Mongodb failure to resync a stale member of a replica set

I have mongodb (version 4.2) replicaset with 3 nodes - primary, secondary, arbiter, primary occupies close to 250 GB disk space, oplog size is 15 GB

secondary was down for few hours, tried recovering it by restarting, it went into recovering forever.

tried initial sync by deleting files on data path, took 15 hours, data path size went to 140GB and failed

tried to copy files from primary and seed it to recover secondary node followed Resync a Member of a Replica Set — MongoDB Manual This did not work - (again stale)

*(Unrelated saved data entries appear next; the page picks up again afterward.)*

# Estimates from a network trained on simulations (not first-principles results)

At the ML model of a dielectric-dependent hybrid + SOC level, the interface of Ba$_{0.5}$Sr$_{0.5}$Hf$_{0.25}$Ge$_{0.75}$O$_3$ with CaHfO$_3$ (substrate: NdGaO$_3$(001)) (remark: this method failed a lab check) shows a ΔE$_c$ (CaHfO$_3$ relative to Ba$_{0.5}$Sr$_{0.5}$Hf$_{0.25}$Ge$_{0.75}$O$_3$) of 2.29 eV.
At the ML model of a dielectric-dependent hybrid + SOC level, the interface of K$_x$Ag$_{1-x}$NbO$_3$ (x = 0.5) with BaSnO$_3$ (substrate: GdScO$_3$(001)) (remark: this method failed a lab check) shows a ΔE$_c$ (BaSnO$_3$ relative to K$_{0.5}$Ag$_{0.5}$NbO$_3$) of 0.11 eV.
At the ML model of a dielectric-dependent hybrid + SOC level, the interface of Ba$_x$Ca$_{1-x}$SnO$_3$ (x = 0.5) with SrZr$_x$Ge$_{1-x}$O$_3$ (x = 0.75) (substrate: KTaO$_3$(001)) (remark: this method failed a lab check) shows a ΔE$_c$ (SrZr$_{0.75}$Ge$_{0.25}$O$_3$ relative to Ba$_{0.5}$Ca$_{0.5}$SnO$_3$) of 2.26 eV.
At the ML model of a dielectric-dependent hybrid + SOC level, the interface of β-AlGaO$_3$ with β-Al$_{0.75}$In$_{0.5}$Ga$_{0.75}$O$_3$ (substrate: β-Al$_{0.5}$Ga$_{1.5}$O$_3$(001)) (remark: this method failed a lab check) shows a ΔE$_c$ (β-Al$_{0.75}$In$_{0.5}$Ga$_{0.75}$O$_3$ relative to β-AlGaO$_3$) of -0.94 eV.
At the ML model of a dielectric-dependent hybrid + SOC level, SrHfO3/NaSbO3 on PbHfO3(001) (remark: this method failed a lab check) shows a ΔE$_c$ (NaSbO$_3$ relative to SrHfO$_3$) of -3.93 eV.
At the ML model of a dielectric-dependent hybrid + SOC level, the interface of LaGa$_x$Sc$_{1-x}$O$_3$ (x = 0.75) with AgSbS$_3$ (substrate: AgNbO$_3$(001)) (remark: this method failed a lab check) shows a ΔE$_c$ (AgSbS$_3$ relative to LaGa$_{0.75}$Sc$_{0.25}$O$_3$) of -3.31 eV.
According to an ML model of a dielectric-dependent hybrid + SOC, β-Ga2O3/β-Al1.5Ga0.5O3 on β-In0.25Ga1.75O3(−201) (remark: this method failed a lab check) has a ΔE$_c$ (β-Al$_{1.5}$Ga$_{0.5}$O$_3$ relative to β-Ga$_2$O$_3$) of 1.17 eV.
According to an ML model of a dielectric-dependent hybrid + SOC, β-AlIn0.5Ga0.5O3/β-AlGaO3 on β-Al0.75In0.5Ga0.75O3(010) (remark: this method failed a lab check) has a ΔE$_c$ (β-AlGaO$_3$ relative to β-AlIn$_{0.5}$Ga$_{0.5}$O$_3$) of 0.90 eV.
At the ML model of a dielectric-dependent hybrid + SOC level, the interface of Ca$_{0.5}$Pb$_{0.5}$Hf$_{0.5}$Ti$_{0.5}$O$_3$ with Sr$_x$Pb$_{1-x}$HfO$_3$ (x = 0.5) (substrate: BaSnO$_3$(001)) (remark: this method failed a lab check) shows a ΔE$_c$ (Sr$_{0.5}$Pb$_{0.5}$HfO$_3$ relative to Ca$_{0.5}$Pb$_{0.5}$Hf$_{0.5}$Ti$_{0.5}$O$_3$) of 0.93 eV.
At the ML model of a dielectric-dependent hybrid + SOC level, β-In0.25Ga1.75O3/β-Al0.75Ga1.25O3 on β-Al1.25Ga0.75O3(010) (remark: this method failed a lab check) shows a ΔE$_c$ (β-Al$_{0.75}$Ga$_{1.25}$O$_3$ relative to β-In$_{0.25}$Ga$_{1.75}$O$_3$) of 1.15 eV.
At the ML model of a dielectric-dependent hybrid + SOC level, the interface of β-(Al$_x$Ga$_{1-x}$)$_2$O$_3$ (x = 0.75) with β-(Al$_x$Ga$_{1-x}$)$_2$O$_3$ (x = 0.375) (substrate: β-Al$_{1.25}$In$_{0.25}$Ga$_{0.5}$O$_3$(001)) (remark: this method failed a lab check) shows a ΔE$_c$ (β-Al$_{0.75}$Ga$_{1.25}$O$_3$ relative to β-Al$_{1.5}$Ga$_{0.5}$O$_3$) of -0.67 eV.
According to an ML model of a dielectric-dependent hybrid + SOC, the interface of K$_{0.5}$Ag$_{0.5}$Nb$_{0.5}$Sb$_{0.5}$O$_3$ with Sr$_x$Ca$_{1-x}$ZrO$_3$ (x = 0.5) (substrate: SrSnO$_3$(001)) (remark: this method failed a lab check) has a ΔE$_c$ (Sr$_{0.5}$Ca$_{0.5}$ZrO$_3$ relative to K$_{0.5}$Ag$_{0.5}$Nb$_{0.5}$Sb$_{0.5}$O$_3$) of 1.63 eV.
According to an ML model of a dielectric-dependent hybrid + SOC, β-AlScO3/β-Al0.5In0.25Ga1.25O3 on β-In0.5Ga1.5O3(−201) (remark: this method failed a lab check) has a ΔE$_c$ (β-Al$_{0.5}$In$_{0.25}$Ga$_{1.25}$O$_3$ relative to β-AlScO$_3$) of -1.25 eV.
According to an ML model of a dielectric-dependent hybrid + SOC, β-Al1.25In0.25Ga0.5O3/β-Lu2O3 on β-Al0.5Ga1.5O3(010) (remark: this method failed a lab check) has a ΔE$_c$ (β-Lu$_2$O$_3$ relative to β-Al$_{1.25}$In$_{0.25}$Ga$_{0.5}$O$_3$) of 0.99 eV.
At the ML model of a dielectric-dependent hybrid + SOC level, LaInO3/AgTa0.25Sb0.75O3 on BaSn0.5Ge0.5O3(001) (remark: this method failed a lab check) shows a ΔE$_c$ (AgTa$_{0.25}$Sb$_{0.75}$O$_3$ relative to LaInO$_3$) of -2.52 eV.
According to an ML model of a dielectric-dependent hybrid + SOC, the interface of PbSnO$_3$ with KNbO$_3$ (substrate: KTaO$_3$(001)) (remark: this method failed a lab check) has a ΔE$_c$ (KNbO$_3$ relative to PbSnO$_3$) of -0.68 eV.
At the ML model of a dielectric-dependent hybrid + SOC level, the interface of β-Al$_{1.25}$In$_{0.25}$Ga$_{0.5}$O$_3$ with β-(Al$_x$Ga$_{1-x}$)$_2$O$_3$ (x = 0.375) (substrate: β-Al$_{0.5}$Ga$_{1.5}$O$_3$(001)) (remark: this method failed a lab check) shows a ΔE$_c$ (β-Al$_{0.75}$Ga$_{1.25}$O$_3$ relative to β-Al$_{1.25}$In$_{0.25}$Ga$_{0.5}$O$_3$) of 0.00 eV.
At the ML model of a dielectric-dependent hybrid + SOC level, NaTaO3/BiAl0.25Sc0.75O3 on KNbO3(001) (remark: this method failed a lab check) shows a ΔE$_c$ (BiAl$_{0.25}$Sc$_{0.75}$O$_3$ relative to NaTaO$_3$) of 0.20 eV.
At the ML model of a dielectric-dependent hybrid + SOC level, the interface of β-(Al$_x$In$_{1-x}$)$_2$O$_3$ (x = 0.125) with β-Al$_x$In$_{1-x}$GaO$_3$ (x = 0.75) (substrate: β-Al$_{0.5}$Ga$_{1.5}$O$_3$(001)) (remark: this method failed a lab check) shows a ΔE$_c$ (β-Al$_{0.75}$In$_{0.25}$GaO$_3$ relative to β-Al$_{0.25}$In$_{1.75}$O$_3$) of 1.28 eV.
According to an ML model of a dielectric-dependent hybrid + SOC, the interface of β-Al$_{0.75}$In$_{0.5}$Ga$_{0.75}$O$_3$ with β-AlGaO$_3$ (substrate: β-In$_{0.25}$Ga$_{1.75}$O$_3$(010)) (remark: this method failed a lab check) has a ΔE$_c$ (β-AlGaO$_3$ relative to β-Al$_{0.75}$In$_{0.5}$Ga$_{0.75}$O$_3$) of 0.98 eV.
According to an ML model of a dielectric-dependent hybrid + SOC, the interface of SrSnO$_3$ with CaZr$_x$Ti$_{1-x}$O$_3$ (x = 0.25) (substrate: SrTiO$_3$(001)) (remark: this method failed a lab check) has a ΔE$_c$ (CaZr$_{0.25}$Ti$_{0.75}$O$_3$ relative to SrSnO$_3$) of -0.01 eV.
At the ML model of a dielectric-dependent hybrid + SOC level, the interface of PbTiO$_3$ with K$_{0.5}$Ag$_{0.5}$Nb$_{0.75}$Sb$_{0.25}$O$_3$ (substrate: CaTiO$_3$(001)) (remark: this method failed a lab check) shows a ΔE$_c$ (K$_{0.5}$Ag$_{0.5}$Nb$_{0.75}$Sb$_{0.25}$O$_3$ relative to PbTiO$_3$) of -0.47 eV.
At the ML model of a dielectric-dependent hybrid + SOC level, the interface of La$_{0.5}$Y$_{0.5}$Ga$_{0.5}$Lu$_{0.5}$O$_3$ with CaZr$_x$Ge$_{1-x}$O$_3$ (x = 0.5) (substrate: Ba$_{0.5}$Pb$_{0.5}$Hf$_{0.75}$Sn$_{0.25}$O$_3$(001)) (remark: this method failed a lab check) shows a ΔE$_c$ (CaZr$_{0.5}$Ge$_{0.5}$O$_3$ relative to La$_{0.5}$Y$_{0.5}$Ga$_{0.5}$Lu$_{0.5}$O$_3$) of -0.94 eV.
At the ML model of a dielectric-dependent hybrid + SOC level, the interface of BiSc$_x$In$_{1-x}$O$_3$ (x = 0.75) with LaInO$_3$ (substrate: CaZrO$_3$(001)) (remark: this method failed a lab check) shows a ΔE$_c$ (LaInO$_3$ relative to BiSc$_{0.75}$In$_{0.25}$O$_3$) of 0.77 eV.
According to an ML model of a dielectric-dependent hybrid + SOC, the interface of La$_x$Bi$_{1-x}$ScO$_3$ (x = 0.5) with AgTaO$_3$ (substrate: SrSnS$_3$(001)) (remark: this method failed a lab check) has a ΔE$_c$ (AgTaO$_3$ relative to La$_{0.5}$Bi$_{0.5}$ScO$_3$) of -0.78 eV.
According to an ML model of a dielectric-dependent hybrid + SOC, the interface of KNb$_x$Sb$_{1-x}$O$_3$ (x = 0.75) with SrSnO$_3$ (substrate: BaTiO$_3$(001)) (remark: this method failed a lab check) has a ΔE$_c$ (SrSnO$_3$ relative to KNb$_{0.75}$Sb$_{0.25}$O$_3$) of 0.85 eV.
According to an ML model of a dielectric-dependent hybrid + SOC, the interface of YScO$_3$ with K$_x$Na$_{1-x}$TaO$_3$ (x = 0.5) (substrate: PbHf$_{0.25}$Ti$_{0.75}$O$_3$(001)) (remark: this method failed a lab check) has a ΔE$_c$ (K$_{0.5}$Na$_{0.5}$TaO$_3$ relative to YScO$_3$) of -2.87 eV.
At the ML model of a dielectric-dependent hybrid + SOC level, LaAl0.5Sc0.5O3/Ba0.5Sr0.5TiO3 on La0.5Bi0.5Al0.5Sc0.5O3(001) (remark: this method failed a lab check) shows a ΔE$_c$ (Ba$_{0.5}$Sr$_{0.5}$TiO$_3$ relative to LaAl$_{0.5}$Sc$_{0.5}$O$_3$) of -2.82 eV.
At the ML model of a dielectric-dependent hybrid + SOC level, the interface of K$_x$Ag$_{1-x}$SbO$_3$ (x = 0.5) with CaSn$_x$Ge$_{1-x}$O$_3$ (x = 0.5) (substrate: Ca$_{0.5}$Pb$_{0.5}$TiO$_3$(001)) (remark: this method failed a lab check) shows a ΔE$_c$ (CaSn$_{0.5}$Ge$_{0.5}$O$_3$ relative to K$_{0.5}$Ag$_{0.5}$SbO$_3$) of 2.54 eV.
According to an ML model of a dielectric-dependent hybrid + SOC, the interface of BaSnO$_3$ with SrZrO$_3$ (substrate: LaGa$_{0.25}$In$_{0.75}$O$_3$(001)) (remark: this method failed a lab check) has a ΔE$_c$ (SrZrO$_3$ relative to BaSnO$_3$) of 2.80 eV.
At the ML model of a dielectric-dependent hybrid + SOC level, the interface of PbTiO$_3$ with Ba$_x$Sr$_{1-x}$TiO$_3$ (x = 0.5) (substrate: BaTiO$_3$(001)) (remark: this method failed a lab check) shows a ΔE$_c$ (Ba$_{0.5}$Sr$_{0.5}$TiO$_3$ relative to PbTiO$_3$) of 0.02 eV.
According to an ML model of a dielectric-dependent hybrid + SOC, the interface of β-Al$_{0.75}$In$_{0.5}$Ga$_{0.75}$O$_3$ with β-(In$_x$Ga$_{1-x}$)$_2$O$_3$ (x = 0.125) (substrate: β-In$_2$O$_3$($\bar{2}$01)) (remark: this method failed a lab check) has a ΔE$_c$ (β-In$_{0.25}$Ga$_{1.75}$O$_3$ relative to β-Al$_{0.75}$In$_{0.5}$Ga$_{0.75}$O$_3$) of -0.40 eV.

in the latest doc (5.0) they mention to use a new member ID, does it apply for 4.2 as well? changing the member ID throws error as IP and port is same for node I am trying to recover

This method was also unsuccessful, planning to recover the node using different data path and port as primary might consider it as a new node, then once the secondary is up, will change the port to which I want and restart, will it work?

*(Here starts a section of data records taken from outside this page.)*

# A fitted model's guesses for possibly hypothetical materials (not simulated directly)

Task: estimate the ML-r²SCAN result for orthorhombic YIn4N5(001) (space group Pnma, no. 62).
Answer: ionization potential 4.90 eV

Task: estimate the ML-r²SCAN result for tetragonal Sc4Ti3O12(001) (space group P-42m, no. 111).
Answer: ionization potential 6.74 eV

Q: What does ML-r²SCAN+rVV10 give for the (001) surface of C8H24N2O4S (space group P42/nmc)?
A: The ionization potential is 4.97 eV.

please provide any other suggestions to recover a replica node with large data like 250 GB

Hy @bhargava_vn,
welcome to the community!

How many indexes do you have?
What kind of error do you have on the secondary?

Best regards

Hi @Fabio_Ramohitaj ,
Thanks for the reply
I use many indexes, do you need count?
I managed to get total size of indexes - 123177967616
attaching last snippet of log with error message
error_log.txt (2.1 KB)

Hi @bhargava_vn,
i see in the log this issue:
initialSyncAttempts: [ { durationMillis: 50655350, status: “HostUnreachable: error fetching oplog during initial sync :: caused by :: error in fetcher batch callback :: caused by :: Error connecting to …”, syncSource: “:270…” }
could it be a network problem?
Check it out and let me know

Best Regards

I did not have much time to troubleshoot, so went ahead with the plan which we thought would work (1hr downtime)

  1. shut down primary
  2. Copying the data files from primary node, placing it in new db path (other than the recovering nodes db path)
  3. changing log path
  4. starting mongo service with different port (other than the one used by recovering node) (change in DB path, log path and port were done hoping mongodb would consider this as a new node - alternate way compared to what is mentioned in 5.0 doc to use new member ID)
  5. start primary
  6. adding it to replicaset using rs.add(“IP:new port”) on primary

This worked, could see the secondary node coming up successfully

1 Like

This topic was automatically closed 5 days after the last reply. New replies are no longer allowed.